Friday, April 11, 2025

Osama Chami and Enrique Gimeno Pedrós | El joven Diego (Young Diego) / 2021

the cannibal

by Douglas Messerli

 

Osama Chami and Enrique Gimeno Pedrós (screenwriters and directors) El joven Diego (Young Diego) / 2021 [7 minutes] 

 

Living as we do in a world of the virtual, have we forgotten the realities of “real” or actual behavior with its often terrifying results? Do we now perceive true statements as being merely metaphors of experience?

     These are the kinds of questions that Spanish director Osama Chami, the former production assistant to Pedro Almodóvar and his filmmaking partner Enrique Gimeno Pedrós ask in their 2021 work Young Diego. As in their earlier film, According to Mateo, it is clear that these two writers/directors are interested in exploring the grey area between pleasure and pain, or even experiences of life and death.


     The titular young Diego (Iván Pellicer) is sitting in a café, evidently the meet-up place he has arranged with an older man (Quim Ramos). His cellphone rings and, as he picks it up, immediately cuts off, the voice the man heard without apparently even Diego being able to see him, since he asks if he is watching him?

     The man is surprised that the boy has remained, expecting him to go. But Diego explains that he is staying, the man having previously told him that if he ever gets truly depressed, he should look him up; he would know what to do. The man asks again if he remembers what he told him that he wanted to do. Yes, Diego recalls, “You want to eat me.”

      The man explores the statement. What did you think? Did it turn you on? Diego replies only that he thought it was “strange.”

      “Do you like me?"

      Diego responds, “I like your voice. Do you like me?"

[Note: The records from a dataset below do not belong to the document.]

Relaxed structures from a DFT study of a free-standing (110) film of 7 cation layers cut from monoclinic (P21/c) HfO2; bare

They can include metastable forms, forms that only their symmetry keeps from distorting, and reference structures, such as a clean host or a free molecule. Many lattices were held, and may come from another functional. Learned potentials proposed many of the starting structures, and made any amorphous part.

A film (14 Hf and 28 O atoms), relaxed in r2SCAN+rVV10:
42
Lattice="5.2489 0 0 -0.8223 7.2154 0 0 0 25.7" pbc="T T F"
O 3.258 2.116 6.983
O 0.509 1.997 7.052
O 2.085 6.406 7.129
Hf 4.595 3.681 7.364
O -0.58 5.75 7.368
Hf 4.463 0.38 7.497
O 1.025 4.012 8.442
Hf 1.948 2.192 8.61
Hf 1.101 6.028 8.788
O 3.634 3.508 9.024
O 0.662 0.49 9.094
O 3.314 0.577 9.207
O 2.316 5.597 10.512
O -0.313 5.491 10.603
O 1.906 2.67 10.674
Hf 4.575 0.042 10.833
Hf 3.637 3.867 11.03
O 4.523 2.04 11.326
O 1.087 0.335 11.965
Hf 1.089 5.731 12.328
Hf 1.051 2.302 12.487
O 2.898 6.839 12.629
O -0.188 4.071 12.723
O 2.437 4.032 12.772
O 2.339 1.867 14.123
O 4.955 1.762 14.209
O 1.023 6.221 14.314
Hf 3.773 3.572 14.368
Hf 3.638 0.101 14.584
O 3.646 5.497 15.043
O 0.338 3.86 15.503
Hf 1.097 2.013 15.936
O 3.045 3.007 16.204
Hf 0.223 5.721 16.303
O 2.405 0.281 16.367
O 5.052 0.359 16.388
O 1.09 2.653 17.819
O 1.632 5.394 17.829
Hf 2.884 7.055 17.849
O 4.128 5.336 17.901
Hf 2.846 3.48 18.056
O 3.525 1.631 18.717

A film (14 Hf and 28 O atoms), relaxed in r2SCAN+rVV10:
42
Lattice="5.2489 0 0 -0.8223 7.2154 0 0 0 25.9" pbc="T T F"
O 3.254 2.114 7.021
O 0.505 1.994 7.09
O 2.081 6.405 7.163
Hf 4.59 3.677 7.405
O -0.586 5.747 7.406
Hf 4.46 0.378 7.533
O 1.025 4.01 8.476
Hf 1.945 2.189 8.647
Hf 1.098 6.025 8.819
O 0.659 0.486 9.13
O 3.635 3.5 9.067
O 3.311 0.574 9.242
O 2.312 5.591 10.54
O -0.318 5.483 10.642
O 1.896 2.67 10.711
Hf 4.57 0.04 10.869
Hf 3.628 3.864 11.077
O 4.513 2.036 11.368
O 1.083 0.336 11.997
Hf 1.078 5.722 12.349
Hf 1.043 2.306 12.521
O 2.89 6.83 12.657
O 2.418 4.036 12.81
O -0.214 4.064 12.775
O 2.354 1.885 14.144
O 4.976 1.749 14.267
O 0.996 6.23 14.325
Hf 3.743 3.557 14.437
Hf 3.643 0.104 14.614
O 3.572 5.466 15.091
O 0.31 3.858 15.532
Hf 1.088 1.981 15.971
O 2.419 0.321 16.338
O 3.015 2.947 16.337
Hf 0.228 5.772 16.261
O 5.039 0.296 16.395
O 0.494 2.567 17.79
O 1.401 5.575 17.876
Hf 2.816 6.895 17.887
O 4.077 5.228 17.953
Hf 3.944 3.155 18.051
O 3.428 1.398 18.879

Relaxed structures: Ca2PbSnF8

In Ca2PbSnF8, every Pb atom was replaced by Sr or Cd. Each began in the structure of Ca2PbSnF8, and the atoms and the lattice relaxed within its symmetry.

Ca2PbSnF8 (P4mm), unstable to distortion according to a learned potential, relaxed in PBE+D3 (CP2K):
{"group": "P4mm", "cell": {"a": 4.414, "c": 9.975}, "sites": [["Ca", "1a", 0, 0, 0.5864], ["Ca", "1b", 0.5, 0.5, 0.4], ["F", "1a", 0, 0, 0.3557], ["F", "1b", 0.5, 0.5, 0.6502], ["F", "2c", 0, 0.5, 0.2083], ["F", "2c", 0, 0.5, 0.5007], ["F", "2c", 0, 0.5, 0.8006], ["Pb", "1a", 0, 0, 0.1285], ["Sn", "1b", 0.5, 0.5, 0.8599]]}

Ca2SrSnF8 (P4mm), unstable to distortion according to a learned potential, relaxed in PBE+D3(BJ) (GPAW):
{"group": "P4mm", "cell": {"a": 4.403, "c": 9.564}, "sites": [["Ca", "1a", 0, 0, 0.576], ["Ca", "1b", 0.5, 0.5, 0.3767], ["F", "1a", 0, 0, 0.3514], ["F", "1b", 0.5, 0.5, 0.6676], ["F", "2c", 0, 0.5, 0.1878], ["F", "2c", 0, 0.5, 0.5003], ["F", "2c", 0, 0.5, 0.8329], ["Sn", "1b", 0.5, 0.5, 0.8789], ["Sr", "1a", 0, 0, 0.1074]]}

Ca2SrSnF8 (P4mm), unstable to distortion according to a learned potential, relaxed in PBE+D3 (CP2K):
{"group": "P4mm", "cell": {"a": 4.48, "c": 9.569}, "sites": [["Ca", "1a", 0, 0, 0.5773], ["Ca", "1b", 0.5, 0.5, 0.3844], ["F", "1a", 0, 0, 0.353], ["F", "1b", 0.5, 0.5, 0.6619], ["F", "2c", 0, 0.5, 0.1842], ["F", "2c", 0, 0.5, 0.5003], ["F", "2c", 0, 0.5, 0.8338], ["Sn", "1b", 0.5, 0.5, 0.8779], ["Sr", "1a", 0, 0, 0.109]]}

Ca2CdSnF8 (P4mm), unstable to distortion according to a learned potential, relaxed in PBE+D3(BJ) (GPAW):
{"group": "P4mm", "cell": {"a": 4.325, "c": 9.593}, "sites": [["Ca", "1a", 0, 0, 0.6049], ["Ca", "1b", 0.5, 0.5, 0.4105], ["Cd", "1a", 0, 0, 0.1372], ["F", "1a", 0, 0, 0.3631], ["F", "1b", 0.5, 0.5, 0.6612], ["F", "2c", 0, 0.5, 0.156], ["F", "2c", 0, 0.5, 0.5062], ["F", "2c", 0, 0.5, 0.8092], ["Sn", "1b", 0.5, 0.5, 0.8803]]}

Ca2CdSnF8 (P4mm), held on the lattice of Ca2PbSnF8, relaxed in PBE+D3(BJ) (GPAW):
{"group": "P4mm", "cell": {"a": 4.334, "c": 9.848}, "sites": [["Ca", "1a", 0, 0, 0.6065], ["Ca", "1b", 0.5, 0.5, 0.4187], ["Cd", "1a", 0, 0, 0.1462], ["F", "1a", 0, 0, 0.367], ["F", "1b", 0.5, 0.5, 0.6591], ["F", "2c", 0, 0.5, 0.1532], ["F", "2c", 0, 0.5, 0.5082], ["F", "2c", 0, 0.5, 0.8028], ["Sn", "1b", 0.5, 0.5, 0.8741]]}

Ca2CdSnF8 (P4mm), held on the lattice of Ca2PbSnF8, relaxed in PBE+D3 (CP2K):
{"group": "P4mm", "cell": {"a": 4.413, "c": 9.976}, "sites": [["Ca", "1a", 0, 0, 0.6117], ["Ca", "1b", 0.5, 0.5, 0.43], ["Cd", "1a", 0, 0, 0.1496], ["F", "1a", 0, 0, 0.3683], ["F", "1b", 0.5, 0.5, 0.659], ["F", "2c", 0, 0.5, 0.1391], ["F", "2c", 0, 0.5, 0.51], ["F", "2c", 0, 0.5, 0.8024], ["Sn", "1b", 0.5, 0.5, 0.8783]]}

    The man explains that he has been watching the boy since he arrived. He imagines his dry and bruised lips. His fingernails that are no longer there since he bitten them off. It turns him on. “I’m hard right now.”

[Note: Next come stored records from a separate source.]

Relaxed surfaces of GdTi4C2O4 (Cmcm)

Miller indices refer to the conventional cell with roughly a = 3.1 Å, b = 9.9 Å, c = 15.6 Å. A slab's termination, or an adsorbate's site, needn't be the most stable one. Unless it was free, the lattice is the bulk crystal's, which may come from another functional.

A (001) slab (8 C, 4 Gd, 16 O and 16 Ti atoms, net moment 28.2 μB), relaxed in r2SCAN:
44
Lattice="3.0495 0 0 0 10.2317 0 0 0 30.4485" pbc="T T F"
O 1.525 1.746 7.696
Gd 0 3.292 7.887
O 1.525 4.795 8.902
O 0 9.978 9.199
Ti 1.525 0.962 9.411
Ti 0 6.059 9.737
C 0 2.361 10.107
C 1.525 7.403 10.128
Ti 0 8.701 10.69
Ti 1.525 3.614 10.806
O 0 5.086 11.492
O 1.525 10.229 11.496
Ti 0 1.521 12.099
Ti 1.525 6.65 12.17
C 1.525 2.768 12.79
C 0 7.909 12.78
Ti 1.525 9.207 13.34
Ti 0 4.068 13.37
O 0 0.411 13.837
O 1.525 5.532 13.862
Gd 1.525 1.691 15.201
O 0 3.454 15.229
Gd 0 6.807 15.247
O 1.525 8.57 15.219
O 0 0.416 16.587
O 1.525 5.527 16.612
Ti 0 4.091 17.109
Ti 1.525 9.184 17.078
C 1.525 2.793 17.669
C 0 7.884 17.659
Ti 0 1.534 18.278
Ti 1.525 6.637 18.349
O 0 5.113 18.952
O 1.525 10.202 18.957
Ti 0 8.73 19.642
Ti 1.525 3.585 19.759
C 0 2.287 20.321
C 1.525 7.476 20.341
Ti 1.525 0.943 20.711
Ti 0 6.077 21.038
O 1.525 4.862 21.249
O 0 9.911 21.547
Gd 1.525 8.408 22.562
O 0 6.861 22.753

A (011) slab (12 C, 6 Gd, 24 O and 24 Ti atoms, net moment 39 μB), relaxed in r2SCAN with the first 28 atoms held:
66
Lattice="3.0495 0 0 0 18.214 0 0 0 29.5665" pbc="T T F"
O 1.525 15.543 11.922
Ti 1.525 13.654 12.459
O 0 2.388 12.667
O 1.525 11.495 12.667
Ti 1.525 9.337 12.875
O 1.525 7.448 13.412
Gd 0 16.536 13.384
Ti 1.525 3.803 13.544
O 1.525 0.183 13.672
C 0 13.921 13.852
C 0 5.056 14.207
O 0 9.747 14.347
Ti 0 11.788 14.306
Ti 0 1.399 14.596
Ti 1.525 6.252 14.97
O 1.525 16.117 15.22
Ti 1.525 14.076 15.261
C 1.525 2.595 15.359
C 1.525 11.943 15.714
O 0 7.468 15.894
Ti 0 3.847 16.023
O 0 0.203 16.155
Gd 1.525 9.329 16.182
Ti 0 16.527 16.691
O 1.525 5.262 16.899
O 0 14.369 16.899
Ti 0 12.211 17.108
O 0 10.321 17.644
O 0 12.722 7.822
Ti 0 10.927 8.369
O 0 9.017 8.559
O 1.525 17.95 8.677
Gd 1.525 13.727 9.158
Ti 0 0.793 9.333
O 0 15.496 9.427
C 1.525 11.123 9.693
Ti 1.525 8.798 9.924
C 1.525 2.194 10.007
Ti 1.525 16.697 10.217
O 1.525 7.019 10.319
Ti 0 3.248 10.866
O 0 13.248 11.026
Ti 0 11.259 11.07
C 0 17.919 11.092
C 0 9.17 11.476
O 1.525 4.58 11.578
Ti 1.525 0.962 11.801
Gd 0 6.474 11.887
Gd 1.525 1.176 17.704
Ti 0 6.724 17.822
O 0 3.069 17.982
C 1.525 16.748 18.088
C 1.525 7.969 18.488
O 1.525 12.616 18.56
Ti 1.525 14.653 18.566
Ti 1.525 4.388 18.681
Ti 0 9.212 19.248
O 0 0.648 19.315
Ti 0 17.044 19.466
C 0 5.461 19.613
C 0 14.783 19.981
Ti 1.525 6.691 20.221
O 1.525 10.326 20.175
Gd 0 12.122 20.37
Ti 1.525 14.836 21.328
O 1.525 13.067 21.764

Relaxed structures: P63/mmc Zr(10-10) on I4/mcm Ir3Si(101)

3 cells of Zr(10-10) on 2 of Ir3Si(101), with [0001] along [010]; the film is strained by +1.7% and −1.9% in the plane and +0.4% along its normal. The learned potential PET-MAD placed the film on the substrate, for up to three pairs of terminations. DFT then relaxed up to 6 Å on each side of the interface, with the rest of the substrate held and the rest of the film rigid, and the same atoms of each slab alone.

The interface (Ir36Si12Zr30), relaxed in r2SCAN+rVV10:
78
Lattice="5.2276 0 0 0 9.5245 0 0 0 38.4" pbc="T T F"
Ir 1.62 1.317 6.769
Si 0.131 3.999 6.825
Ir 4.234 6.079 6.769
Si 2.745 8.761 6.825
Ir 2.54 4.018 6.93
Ir 5.154 8.78 6.93
Ir 4.231 1.867 7.107
Ir 1.617 6.629 7.107
Ir 0.972 2.876 8.832
Ir 3.586 7.638 8.832
Si 5.226 0.679 8.955
Si 2.612 5.441 8.955
Ir 2.637 0.681 9.109
Ir 0.023 5.443 9.109
Ir 3.602 3.251 9.339
Ir 0.988 8.013 9.339
Ir 1.668 4.349 10.945
Ir 4.282 9.111 10.945
Si 2.605 2.13 11.238
Si 5.218 6.892 11.238
Ir 0.003 2.142 11.26
Ir 2.616 6.905 11.26
Ir 4.264 4.692 11.523
Ir 1.65 9.454 11.523
Ir 3.577 0.987 13.134
Ir 0.964 5.75 13.134
Ir 2.634 3.56 13.411
Si 5.205 3.559 13.439
Ir 0.024 8.328 13.404
Si 2.615 8.319 13.416
Ir 0.966 1.391 13.701
Ir 3.585 6.146 13.695
Ir 1.669 7.155 15.315
Ir 4.271 2.389 15.361
Ir 2.564 0.24 15.624
Ir 5.153 4.997 15.596
Si 0.103 0.266 15.667
Si 2.697 4.99 15.651
Ir 1.664 2.882 15.868
Ir 4.294 7.681 15.857
Ir 1.061 8.505 17.594
Si 2.594 1.617 17.707
Ir 3.619 3.745 17.685
Si 5.111 6.437 17.746
Ir 2.798 6.394 17.782
Ir 0.188 1.661 17.909
Ir 0.975 4.389 18.034
Ir 3.663 9.098 18.203
Zr 1.449 0.072 19.912
Zr 1.524 6.428 20.014
Zr 1.48 3.146 20.153
Zr 4.2 4.809 20.165
Zr 4.096 1.678 20.312
Zr 4.174 7.857 20.447
Zr 2.057 1.565 22.583
Zr 2.126 4.835 22.56
Zr 2.026 8.013 22.613
Zr 4.678 3.224 23.224
Zr 4.675 0.031 23.278
Zr 4.679 6.382 23.295
Zr 2.092 0.038 25.238
Zr 2.092 3.213 25.238
Zr 2.092 6.387 25.238
Zr 4.706 1.63 26.213
Zr 4.706 4.805 26.213
Zr 4.706 7.98 26.213
Zr 2.088 1.624 28.036
Zr 2.088 4.798 28.036
Zr 2.088 7.973 28.036
Zr 4.703 0.037 28.993
Zr 4.703 3.212 28.993
Zr 4.703 6.387 28.993
Zr 2.091 0.027 30.749
Zr 2.091 3.202 30.749
Zr 2.091 6.377 30.749
Zr 4.701 1.623 31.679
Zr 4.701 4.798 31.679
Zr 4.701 7.972 31.679

The strained slab of P63/mmc Zr(10-10) alone (Zr30), relaxed in r2SCAN+rVV10:
30
Lattice="5.2276 0 0 0 9.5245 0 0 0 25.6" pbc="T T F"
Zr 2.023 3.155 6.802
Zr 2.024 6.332 6.803
Zr 2.021 9.506 6.797
Zr 4.646 1.57 7.746
Zr 4.645 4.745 7.745
Zr 4.647 7.92 7.746
Zr 2.038 1.572 9.485
Zr 2.036 4.747 9.486
Zr 2.036 7.922 9.484
Zr 4.652 3.159 10.52
Zr 4.652 6.334 10.519
Zr 4.652 9.509 10.52
Zr 2.039 3.155 12.318
Zr 2.039 6.33 12.318
Zr 2.039 9.505 12.318
Zr 4.653 1.573 13.294
Zr 4.653 4.748 13.294
Zr 4.653 7.923 13.294
Zr 2.035 1.567 15.116
Zr 2.035 4.741 15.116
Zr 2.035 7.916 15.116
Zr 4.65 3.155 16.073
Zr 4.65 6.33 16.073
Zr 4.65 9.505 16.073
Zr 2.038 3.145 17.829
Zr 2.038 6.32 17.829
Zr 2.038 9.495 17.829
Zr 4.648 1.566 18.759
Zr 4.648 4.74 18.759
Zr 4.648 7.915 18.759

Relaxed structures: MgAl2O4

In MgAl2O4, every Al atom was replaced by Ga or Rh. Each began in the structure of MgAl2O4, and the atoms and the lattice relaxed within its symmetry.

MgGa2O4 (Fd-3m), relaxed in PBEsol (VASP):
{"group": "Fd-3m", "origin": 2, "cell": {"a": 8.365}, "sites": [["Ga", "16d", 0, 0, 0.5], ["Mg", "8a", 0.125, 0.125, 0.125], ["O", "32e", 0.0111, 0.0111, 0.7389]]}

MgRh2O4 (Fd-3m), relaxed in PBEsol (VASP):
{"group": "Fd-3m", "origin": 2, "cell": {"a": 8.524}, "sites": [["Mg", "8a", 0.125, 0.125, 0.125], ["O", "32e", 0.0109, 0.0109, 0.7391], ["Rh", "16d", 0, 0, 0.5]]}

MgRh2O4 (Fd-3m), held on the lattice of MgAl2O4, relaxed in PBEsol (VASP):
{"group": "Fd-3m", "origin": 2, "cell": {"a": 8.106}, "sites": [["Mg", "8a", 0.125, 0.125, 0.125], ["O", "32e", 0.0071, 0.0071, 0.7429], ["Rh", "16d", 0, 0, 0.5]]}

     When the voice tells him that he really likes him, the depressed boy begins to sob, the man telling him not to make a scene, that he must stop.

      A man enters the shop and quickly moves to Diego’s table, sitting down across from him, explaining to him that he is there to calm him down. “We can’t draw attention.”

      Diego stops, apologizing. He didn’t imagine him like he is: tall and handsome.

      “Are you scared?”

      Diego pauses, but responds in the negative, the man reassuring himself of Diego’s resolve, “If you don’t want to go ahead we don’t have to do it now.” They agree, the man will leave first and Diego will follow.


      

     But suddenly we realize Diego’s lack of comprehension, asking if he might drop him off afterwards to pick up his bicycle. The man asks for the key to the lock to see if the bike might fit into the back of his grey car. Because of several clips interleaved into the scenes throughout this conversation, we already know that the bike does fit and that likely Diego will not return. But does he perceive that? What does he imagine their encounter might consist of? Does he imagine a kind of S&M experience? Certainly, he seems not to have taken the man’s words literally.

        The question remains: should we?

 

Los Angeles, December 18, 2022

Reprinted from World Cinema Review (December 2022).